Hypothesis Testing

Hypothesis testing is a formal process which is used by statisticians to accept or reject a statistical hypothesis. It is a premise or claim that we want to test. The best way to do so would be to consider the full population and analyze it. But, in real world that would not be possible and hence to do that we examine a sample of data and try to explain the hypothesis. If the sample data is not consistent with the hypothesis, we reject the hypothesis.

There are two types of hypothesis –

Null Hypothesis – Null hypothesis, also denoted by Ho is the generally accepted fact. This is what we will be testing. For example, a factory may claim that their water bottles come with average volume of 150 ml of water.
Alternate Hypothesis – Alternate hypothesis, also denoted by Ha is the new hypothesis which someone has stated and we would like to test. For example, someone in the above example claims that bottles contain an average volume of water more than 150 ml.

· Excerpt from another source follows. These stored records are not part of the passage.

{"compound": "Hf2Al2Tl3Sn3F29", "space_group": "P21/m", "system": "F vacancy", "method": "ML-HSE06", "remark": "further charges may be stable", "ε(−/0) − E_v [eV]": 4.2}
{"compound": "K3NbSe4", "space_group": "Pnma", "system": "W on Nb's site", "method": "ML-HSE06", "remark": "further charges may be stable", "ε(−/0) − E_v [eV]": 2.5}
{"compound": "Ag2In2Se3S", "space_group": "C2", "system": "Ag vacancy", "method": "ML-DD-RSH-CAM", "remark": "further charges may be stable", "ε(−/0) − E_v [eV]": 0.0}
{"compound": "Mg3Al2Si3O12", "space_group": "Ia-3d", "system": "Ti on Al's site", "method": "ML-r2SCAN with HSE06 band edges", "remark": "further charges may be stable", "ε(−/0) − E_v [eV]": 6.4}
{"compound": "TaLiO2", "space_group": "No. 194", "system": "F on the O site", "method": "ML-r2SCAN with HSE06 band edges", "remark": "further charges may be stable", "ε(−/0) − E_v [eV]": 1.7}
{"compound": "ordered In0.75Al0.25As", "space_group": "No. 215", "system": "Mg on the In site", "method": "ML-HSE06", "remark": "further charges may be stable", "ε(−/0) − E_v [eV]": 0.0}
{"compound": "SnIn2O5", "space_group": "No. 63", "system": "N on the O site", "method": "ML-r2SCAN with HSE06 band edges", "remark": "further charges may be stable", "ε(−/0) − E_v [eV]": 1.6}
{"compound": "HgCu2SiS4", "space_group": "No. 31", "system": "Al on the Si site", "method": "ML-r2SCAN with HSE06 band edges", "remark": "further charges may be stable", "ε(−/0) − E_v [eV]": 0.1}
{"compound": "Ca2BN2F", "space_group": "No. 62", "system": "N-on-F antisite defect", "method": "ML-HSE06", "remark": "further charges may be stable", "ε(−/0) − E_v [eV]": 2.2}
{"compound": "strontium sulfate", "space_group": "No. 88", "system": "C on the O site", "method": "ML-r2SCAN with HSE06 band edges", "remark": "further charges may be stable", "ε(−/0) − E_v [eV]": 4.7}
{"compound": "magnesia", "space_group": "No. 225", "system": "vanadium on the Mg site", "method": "ML-r2SCAN with HSE06 band edges", "remark": "further charges may be stable", "ε(−/0) − E_v [eV]": 6.2}
{"compound": "MgZnSe2", "space_group": "I-42d", "system": "Rh on Mg's site", "method": "ML-HSE06", "remark": "further charges may be stable", "ε(−/0) − E_v [eV]": 2.2}
{"compound": "ordered Cd0.75Zn0.25S", "space_group": "No. 215", "system": "Mg on the Cd site", "method": "ML-r2SCAN with HSE06 band edges", "remark": "further charges may be stable", "ε(−/0) − E_v [eV]": 3.0}
{"compound": "spinel In5AgS8", "system": "Sn on the In site", "method": "ML-HSE06", "remark": "further charges may be stable", "ε(−/0) − E_v [eV]": 1.2}
{"compound": "zirconium dioxide", "space_group": "No. 14", "system": "Zn on the Zr site", "method": "ML-HSE06", "remark": "further charges may be stable", "ε(−/0) − E_v [eV]": 0.9}
{"compound": "VNaP2S6", "space_group": "No. 216", "system": "S-on-vanadium antisite defect", "method": "ML-HSE06", "remark": "further charges may be stable", "ε(−/0) − E_v [eV]": 1.1}
{"compound": "ordered ZnTe0.5Se0.5", "space_group": "No. 122", "system": "N on the Te site", "method": "ML-r2SCAN+rVV10 with HSE06 band edges", "remark": "further charges may be stable", "ε(−/0) − E_v [eV]": 0.0}
{"compound": "Mg2GeO4", "space_group": "Pnma", "system": "Al on Ge's site", "method": "ML-r2SCAN with HSE06 band edges", "remark": "further charges may be stable", "ε(−/0) − E_v [eV]": 2.0}
{"compound": "AlZn2NiSe4", "space_group": "No. 121", "system": "Zn-on-Al antisite defect", "method": "ML-r2SCAN with HSE06 band edges", "remark": "further charges may be stable", "ε(−/0) − E_v [eV]": 0.4}
{"compound": "Ga4Cu2Te7", "space_group": "No. 5", "system": "Te-on-Ga antisite defect", "method": "ML-r2SCAN with HSE06 band edges", "remark": "further charges may be stable", "ε(−/0) − E_v [eV]": 0.6}
{"compound": "Sn2InBi3Se8", "space_group": "No. 12", "system": "Si on the Se site", "method": "ML-r2SCAN+rVV10 with HSE06 band edges", "remark": "further charges may be stable", "ε(−/0) − E_v [eV]": 0.3}
{"compound": "alphaII-vanadium oxyphosphate", "system": "Ti on the vanadium site", "method": "ML-r2SCAN+rVV10 with HSE06 band edges", "remark": "further charges may be stable", "ε(−/0) − E_v [eV]": 0.9}
{"compound": "CaZn2As2", "space_group": "Pnma", "system": "K on Ca's site", "method": "ML-DD-RSH-CAM", "remark": "further charges may be stable", "ε(−/0) − E_v [eV]": 0.0}
{"compound": "gallium(III) oxide", "space_group": "No. 12", "system": "Ni on the Ga site", "method": "ML-r2SCAN with HSE06 band edges", "remark": "further charges may be stable", "ε(−/0) − E_v [eV]": 2.2}
{"compound": "TaLi7O6", "space_group": "No. 146", "system": "Ti on the Ta site", "method": "ML-r2SCAN with HSE06 band edges", "remark": "further charges may be stable", "ε(−/0) − E_v [eV]": 1.5}
{"compound": "Al2InSb3", "space_group": "No. 9", "system": "Te on the In site", "method": "ML-HSE06", "remark": "further charges may be stable", "ε(−/0) − E_v [eV]": 1.0}
{"compound": "Cu2Al2Nb4Na2S11", "space_group": "No. 36", "system": "Na vacancy defect", "method": "ML-r2SCAN+rVV10 with HSE06 band edges", "remark": "further charges may be stable", "ε(−/0) − E_v [eV]": 0.1}
{"compound": "KC", "space_group": "No. 19", "system": "K vacancy defect", "method": "ML-r2SCAN with HSE06 band edges", "remark": "further charges may be stable", "ε(−/0) − E_v [eV]": 1.5}
{"compound": "KCs2BP2", "space_group": "No. 12", "system": "Be on the B site", "method": "ML-r2SCAN+rVV10 with HSE06 band edges", "remark": "further charges may be stable", "ε(−/0) − E_v [eV]": 0.9}
{"compound": "ScAgTe2", "space_group": "No. 122", "system": "Te vacancy defect", "method": "ML-HSE06", "remark": "further charges may be stable", "ε(−/0) − E_v [eV]": 1.6}
{"compound": "ordered In0.5Al0.5N", "space_group": "No. 122", "system": "Cr on the Al site", "method": "ML-HSE06", "remark": "further charges may be stable", "ε(−/0) − E_v [eV]": 2.7}
{"compound": "NbLi4RbO5", "space_group": "No. 119", "system": "native O interstitial", "method": "ML-r2SCAN with HSE06 band edges", "remark": "further charges may be stable", "ε(−/0) − E_v [eV]": 2.7}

So, in the above case, we will state the hypothesis as –

Null hypothesis – Ho: Va = 150ml
Alternate Hypothesis – Ha: Va > 150 ml

Now when we take a sample and try to find out the average volume of the water in a bottle, if it goes above 150ml, we can say that we reject the null hypothesis. Or, else if we do not find the volume to go above 150 ml, we can say that we fail to reject the null hypothesis.

Significance Level –

The Significance level is the probability of rejecting the null hypothesis, even if it is true. It is also denoted by Alpha. Typical values used are 0.01, 0.05, 0.1. So, how to decide on significance level. There are two ways this is picked up. One is looking at the type of experiment we are doing. If we pick up a higher Significance level, there are more chances that we wrongfully reject the null hypothesis, but if we expect a more random behavior, then we can take a higher significance level. The other reason people play with significance level is to prove their hypothesis. Once the significance level is increased, the chances that you reject null hypothesis will also increase.

Z test –

To test the null hypothesis, we can perform the Z test. We assume our distribution to be normally distributed and we calculate the z value, which is the number of standard deviations the sample is from population mean.

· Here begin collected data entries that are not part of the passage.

# Properties predicted by machine learning for materials that may not exist (not first-principles results)

With ML-r2SCAN with HSE06 band edges, we obtain for Mg on Sc's site in Sr2ScGaS5 in Cmc21 (in the growth that favours it most) (remark: further charges may be stable) an energy of defect formation with the Fermi level at the gap centre of 0.1 eV.
With ML-r2SCAN with HSE06 band edges, we obtain for Eu_Hg in ordered Hg0.5Zn0.5S in P-4m2 (at the allowed chemical potentials that minimize its formation energy) (remark: further charges may be stable) an energy of defect formation with the Fermi level at the gap centre of 1.1 eV.
Calculations on C_N in gallium nitride in P63mc (at the allowed chemical potentials that minimize its formation energy) with ML-r2SCAN with HSE06 band edges (remark: further charges may be stable) yield an energy of defect formation with the Fermi level at the gap centre of 1.9 eV.
With ML-r2SCAN with HSE06 band edges, we obtain for F_i in SrCuTeF in P4/nmm (at the allowed chemical potentials that minimize its formation energy) (remark: further charges may be stable) an energy of defect formation with the Fermi level at the gap centre of 0.8 eV.
Calculations on Ni_Sr in Sr6Y2Ga4O15 in C2 (at the allowed chemical potentials that minimize its formation energy) with ML-r2SCAN with HSE06 band edges (remark: further charges may be stable) yield an energy of defect formation with the Fermi level at the gap centre of 1.6 eV.
With ML-r2SCAN with HSE06 band edges, we obtain for H_i in c-boron nitride (at the allowed chemical potentials that minimize its formation energy) (remark: further charges may be stable) an energy of defect formation with the Fermi level at the gap centre of 5.0 eV.
With ML-r2SCAN with HSE06 band edges, we obtain for Cu_Ba in barium titanate in C2221 (at the allowed chemical potentials that minimize its formation energy) (remark: further charges may be stable) an energy of defect formation with the Fermi level at the gap centre of 1.9 eV.
Calculations on interstitial Fe in Al2SiO5 in P-1 with an ML model of the study of a defect (r2SCAN, against HSE06's band edges) (remark: further charges may be stable) yield a defect formation energy at mid-gap under the most favorable growth conditions of 4.6 eV.
With ML-r2SCAN with HSE06 band edges, we obtain for Pd on Er's site in ErMoO4Cl in C2/m (in the growth that favours it most) (remark: further charges may be stable) an energy of defect formation with the Fermi level at the gap centre of 2.4 eV.
With ML-r2SCAN+rVV10 with HSE06 band edges, we obtain for v_Zr in Zr2SeO3 in C2/m (at the allowed chemical potentials that minimize its formation energy) (remark: further charges may be stable) an energy of defect formation with the Fermi level at the gap centre of 3.4 eV.
With ML-r2SCAN with HSE06 band edges, we obtain for O_i in lanthanum scandate in Pnma (at the allowed chemical potentials that minimize its formation energy) (remark: further charges may be stable) an energy of defect formation with the Fermi level at the gap centre of 1.4 eV.
With ML-r2SCAN with HSE06 band edges, we obtain for Er_Dy in DyPS4 in I41/acd (at the allowed chemical potentials that minimize its formation energy) (remark: further charges may be stable) an energy of defect formation with the Fermi level at the gap centre of 0.0 eV.
Calculations on Te_Na in NaLa5Te8 in R3m (at the allowed chemical potentials that minimize its formation energy) with ML-r2SCAN+rVV10 with HSE06 band edges (remark: further charges may be stable) yield an energy of defect formation with the Fermi level at the gap centre of 1.0 eV.
Calculations on Ho_Ti in Ho2Ti4O11 in C2/c (at the allowed chemical potentials that minimize its formation energy) with ML-r2SCAN with HSE06 band edges (remark: further charges may be stable) yield an energy of defect formation with the Fermi level at the gap centre of 1.3 eV.
Calculations on H_i in ordered CdSe0.25S0.75 in Pmn21 with an ML model of the study of a defect (r2SCAN, against HSE06's band edges) (remark: further charges may be stable) yield a defect formation energy at mid-gap under the most favorable growth conditions of 1.2 eV.
Calculations on v_Te in InTeF in P4/nmm (at the allowed chemical potentials that minimize its formation energy) with ML-r2SCAN with HSE06 band edges (remark: further charges may be stable) yield an energy of defect formation with the Fermi level at the gap centre of 0.9 eV.
With an ML model of the study of a defect (r2SCAN, against HSE06's band edges), we obtain for S_i in AgCu4I5 in I-4 (remark: further charges may be stable) a defect formation energy at mid-gap under the most favorable growth conditions of 1.8 eV.
With ML-r2SCAN+rVV10 with HSE06 band edges, we obtain for Ca on Hg's site in HgZnSe2 in Pna21 (in the growth that favours it most) (remark: further charges may be stable) an energy of defect formation with the Fermi level at the gap centre of 0.7 eV.
With ML-r2SCAN with HSE06 band edges, we obtain for H_i in BaGa(AlO3)F2 in P63/m (at the allowed chemical potentials that minimize its formation energy) (remark: further charges may be stable) an energy of defect formation with the Fermi level at the gap centre of 1.2 eV.
Calculations on H_i in cobalt pyrovanadate in C2/c with an ML model of the study of a defect (r2SCAN, against HSE06's band edges) (remark: further charges may be stable) yield a defect formation energy at mid-gap under the most favorable growth conditions of 0.3 eV.
Calculations on Br_O in Ca6Ge2O in Fm-3m (at the allowed chemical potentials that minimize its formation energy) with ML-r2SCAN with HSE06 band edges (remark: further charges may be stable) yield an energy of defect formation with the Fermi level at the gap centre of 1.3 eV.
Calculations on Cu_S in copper germanium sulfide in Cmc21 (at the allowed chemical potentials that minimize its formation energy) with ML-r2SCAN with HSE06 band edges (remark: further charges may be stable) yield an energy of defect formation with the Fermi level at the gap centre of 1.4 eV.
With an ML model of the study of a defect (r2SCAN, against HSE06's band edges), we obtain for Cl on O's site in SrTiO3 in Pm-3m (remark: further charges may be stable) a defect formation energy at mid-gap under the most favorable growth conditions of 0.9 eV.
Calculations on La on K's site in KAsF6 in R-3m (in the growth that favours it most) with ML-r2SCAN with HSE06 band edges (remark: further charges may be stable) yield an energy of defect formation with the Fermi level at the gap centre of 0.4 eV.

z = (Sample mean – Population mean)/ Standard Deviation

If the sample mean is very close to Population mean, then z value is zero and we accept the null hypothesis. But then how big the z value should be for us to reject the null hypothesis ? This is where we use the significance level or the Alpha.

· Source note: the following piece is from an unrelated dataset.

cubic BAs(110)/rhombohedral RbTbSe2(10-14) | ML-r2SCAN+rVV10 with HSE06 band edges (remark: 4f levels left out) | Ev(BAs) - Ev(RbTbSe2) 0.57 eV
P63/mmc MoTe2(0001) on P4/nmm NdOBr(001) | ML-r2SCAN+rVV10 with HSE06 band edges (remark: 4f levels left out) | Ev(MoTe2) - Ev(NdOBr) 2.69 eV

If we are doing a one tailed test, then we will take the value of Alpha and find out the value from Z table. Now the value less than this z table value is called the acceptance area and outside it is called rejection area. If we get a value of z greater than the value in z table, we reject the null hypothesis

Type I and Type II errors

There are two types of errors which you can make in a Hypothesis test. The first is the Alpha and second is the Beta.

Alpha – Also known as the level of significance. This is the error when we reject the true null hypothesis and the probability of doing this is the level of significance Alpha.
Beta – The type two error is when we fail to reject the false null hypothesis. Also, rejecting the false null hypothesis is 1-Beta. Also, this is the very goal which we want to achieve and hence we call it Power of the test. We can increase the power of the test by increasing the sample size.

P-value, critical value and Z statistic

Critical value is the value beyond which our rejection region starts and we are able to reject the null hypothesis. Whereas P-value can be defined as the probability of getting more extreme observations when the null hypothesis is true. When we want to check if we want to reject the null hypothesis or not, we calculate the Z value and compare it with the Z value of significance level(for example 5%). So, we need to calculate this again and again to make the comparison. Instead we can calculate the p value for the corresponding z value and compare it directly against the significance level, like 0.05(5%) or 0.01(1%).

Some types of hypothesis tests-

Z Test
T Test – If your sample size is smaller than 30, then you should be doing a T test, else a Z test.
ANOVA Test(F Test) – We can use the Z or T test for 2 samples comparison, but when we want to do compare more than 2 samples, we use the F test.
Chi-Squared Test – When we have two categorical variables from the same sample, we use this test to see if there is any significant association between these two variables.